The 1911 and the New York Reload, a tale of a hard week
If you are a 1911-lover, odds are you have had two of these longslide .45ACP beasts hanging around the house at one time of another. Now let us go the next step and ask if you carry at least one of these aforementioned 1911s around with you from time to time out in the world. If you do, why stop at one? I tried it out for a week.
To put it country-simple, the New York Reload is a second (or third, or fourth) loaded handgun, ready to fire as soon as it is presented. If the first handgun is empty, jammed, or stripped away, the second one can be rotated forward like a shark’s teeth and brought into action. It’s not for everyone, but it’s a solid tactic with a solid history. Gunslingers, soldiers, law officers, and those who just wanted to make it home alive have long carried multiple weapons and trained to transition back and forth between them.
The term gets its name from the old 1970s New York Police Department’s Street Crime Unit. Better known as SCU, the 60 or so members of the unit used advanced tactics for the first time including disguised officers trolling for muggers, and plainclothes intelligence units covertly shadowing suspects. The officers of this unit made as many as 8,000 arrests per year in some of the most dangerous circumstances imaginable.
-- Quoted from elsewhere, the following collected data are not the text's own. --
DFT results

## Hf2ReS3Se3 in Cm, under biaxial strain of +1% in the (001) plane
HSE06+D3(BJ) results
theoretical energy gap: 0.00 eV

## beryllium zinc telluride BeZn3Te4 in I-42m
DFT (PBEsol) results
theoretical energy gap: 1.77 eV

## Ru-Ni-Cu-Al compound Ru2NiCuAl2 in P4mm, at p = 10 GPa
rev-vdW-DF2 results
theoretical energy gap: 0.00 eV

## K3AlF6 in I4/m
M06-SX results
theoretical energy gap: 9.19 eV

## Hg4SnSe2Te3 in R-3m
DFT (r2SCAN) results
theoretical energy gap: 0.00 eV

## RhTeBr in C2/m
r2SCAN+D3(BJ) results
theoretical energy gap: 0.76 eV

## C6F15P in R-3, at 4.5 GPa
HSE06+D3 results
theoretical energy gap: 6.18 eV

## Mg2Pb5S5Se2 in Cm
hybrid DFT (HSE06) results
theoretical energy gap: 1.10 eV

## P8S9 in R-3m
HSE06+D3(BJ) results
theoretical energy gap: 0.69 eV

## Ca2Ag2ZrSe4S in Cm
DFT (r2SCAN) results
theoretical energy gap: 0.48 eV

## lead tantalum oxide Pb2Ta2O7 in C2/m
WC results
theoretical energy gap: 2.96 eV

## C18H10Cl2O2S2 in P-1
DD-r2SCANH results
theoretical energy gap: 2.91 eV
experiment: optical gap = 2.08 eV (295 K, optical spectroscopy)

## lutetium aluminum hydride LuAlH6 in R-3m, at p = 6 GPa
hybrid DFT (HSE06) results
theoretical energy gap: 3.16 eV

## Fe-Rh-Pd-Ga compound FeRhPdGa in F-43m
LDA (VWN) results
theoretical energy gap: 0.00 eV

## V6AlSn in P-3
MS-PBEl results
theoretical energy gap: 0.00 eV

## β-Mn2V2O7 in C2/m, ε_biax = -2.4% in the (001) plane, all other strains zero
PBEsol+DMFT results
theoretical energy gap: 2.48 eV
experiment: unstrained Mn2V2O7 (beta, monoclinic thortveitite-like, C2/m): band gap = 1.75 eV (powder, UV-vis diffuse reflectance)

Now the standard issue .38s of the day was slow to reload– this was before there were speed strips, and HKS speed loaders to help. Therefore, the fastest reload, if you went dry on your six-shooter, was another gun. Hence, many of these NYPD coppers in drag chose to carry a second .38 so that they could abracadabra it when needed.
Well, I tried it on for size for a week, only with a pair of 1911s and it kinda sucked.